Crypto.com and other major international cryptocurrency exchanges are facing significant regulatory hurdles from South Korean financial authorities, which resulted in reinforcing a domestic monopoly and limiting market competition.
In April, Crypto.com, a U.S. cryptocurrency exchange that had announced its entry into the S. Korean market, has not been able to commence operations following an emergency on-site inspection by financial authorities.
Following Binance, the world’s largest exchange, Crypto.com is also facing difficulties entering the S. Korean market. Therefore, some critics contend that the financial authorities’ ‘crypto isolationism’ is reinforcing a monopoly by domestic exchanges, thereby preventing users from trading at lower fees.
According to the cryptocurrency industry, Crypto.com has indefinitely postponed the launch of its S. Korean cryptocurrency trading app, which was initially scheduled for April 2024, and has yet to set a new release date two months later. An industry insider noted, “The company is working with advisors and experts to find a way to obtain business approval from financial authorities.”
Founded in 2016, Crypto.com is a cryptocurrency exchange headquartered in Switzerland. It is the world’s 10th largest exchange with 80 million users globally and a cumulative trading volume of $10 trillion since its inception. It has partnerships with several domestic companies, including Samsung Electronics and Naver Line, and is also a well-known sponsor of major sports teams. Crypto.com owns the ‘Crypto.com Arena,’ home to the NBA’s LA Lakers.
On Apr. 2, Crypto.com held a press conference to announce its plans to enter the South Korean market. CEO Eric Anziani stated that operations would begin on Apr. 29 as a coin market exchange where users can charge Bitcoin and trade cryptocurrencies and non-fungible tokens (NFTs).

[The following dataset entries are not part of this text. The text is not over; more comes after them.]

First-principles data

Task: estimate the r2SCAN result for La3Pd4 (R-3).
Answer: lattice constant a 14.01 Å and lattice constant c 5.806 Å

Task: estimate the r2SCAN result for CoFe3Ni3Pt (Fmmm, #69).
Answer: density of states within about 0.4 eV of the Fermi level 0.669 states/eV per atom, spin polarisation near the Fermi level -58.54 % and largest spin moment on one atom 3.041 μB

Task: estimate the GLLB-SC result for GeN6SiSr6 (R3, #146).
Answer: hole mass (harmonic mean over directions) 0.948 m_e

Task: estimate the HSE06 result for IrAu5 (P-1).
Answer: net magnetic moment 0.16 μB per atom

Task: estimate the BLYP result for a (100)-oriented Ag2Cu5 surface (I4/mmm, #139) (5.5 Å thick film) (remark: doubtful: it includes the strain energy of another functional's geometry).
Answer: surface energy 0.99 J/m²

Q: What does optPBE-vdW give for Ba2Sr7 (P-31m, #162)?
A: The theoretical gap between filled and empty levels is 0.000 eV.

Q: What does LDA give for a neutral Sr vacancy (site 2 of 2) in BaSr3S4 (P4/mmm) (32-atom cell, from the pure elements) (remark: doubtful: it includes the strain energy of another functional's geometry)?
A: The formation energy is 7.53 eV.

Task: estimate the HISS result for a (100)-oriented Ni5Pd2Pt2 surface (C2/m, #12) (10.4 Å thick film) (remark: doubtful: it includes the strain energy of another functional's geometry).
Answer: surface energy 1.60 J/m²

Q: What does r2SCAN give for the point defect In_Ta (7-fold site) in B4Ta3 (Immm, #71) (1 in every 15 substituted)?
A: The density of states within about 0.4 eV of the Fermi level is 0.236 states/eV per atom.

Task: estimate the HISS result for a (110)-oriented Bi2Ir surface (C2/m, #12) (7.8 Å thick film).
Answer: theoretical band gap 0.00 eV
In experiments on bulk Bi2Ir (monoclinic, P21/c), the band gap is 0 eV (a metal, no gap).

Q: What does TASK give for the (001) surface of CsBeF3 (P212121) (12.9 Å film)?
A: The ionization potential is 7.52 eV.

Task: estimate the MACE-MPA-0 (machine-learned potential) result for Y3PdZn2 (P4/mmm).
Answer: elastic constant C44 35.42 GPa, Poisson's ratio (Hill average) 0.286, longitudinal speed of sound in a polycrystal 4.142 km/s, transverse speed of sound in a polycrystal 2.269 km/s and elastic Debye temperature 266.8 K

Previously in 2021, Crypto.com acquired the domestic coin market exchange OKBit. To obtain the Virtual Asset Service Provider (VASP) qualification granted by financial authorities, Crypto.com planned to start operating under its brand after acquiring the management rights of a local exchange and undergoing two years of preparation.
However, three weeks after this announcement, on Apr. 23, the Financial Intelligence Unit (FIU) under the Financial Services Commission conducted an urgent on-site inspection related to anti-money laundering. The cryptocurrency industry interprets Crypto.com’s inability to start services since the FIU’s investigation as a de facto obstruction by financial authorities to entering the domestic market.
In order for domestic exchanges to continue operating in S. Korea, they must undergo VASP renewal screening in the second half of this year. The Financial Services Commission introduced the VASP registration system in 2021, requiring qualification renewal every three years. Crypto.com is reportedly more concerned about losing its business qualification in the screening scheduled for September than launching its coin market trading services immediately.
Crypto.com is not the only overseas exchange that has faced obstacles from financial authorities while attempting to enter the South Korean market. Binance acquired a stake in the fifth-largest domestic exchange, GOPAX, early last year but has not received approval for business changes from the Financial Services Commission for over a year and a half.
However, as overseas exchanges are blocked from entering the domestic market, a few local exchanges enjoy a monopoly. According to CoinGecko, a cryptocurrency statistics analysis platform, Dunamu, the leading domestic exchange, holds a 65% market share. The second-largest exchange, Bithumb, maintains a market share of around 30%.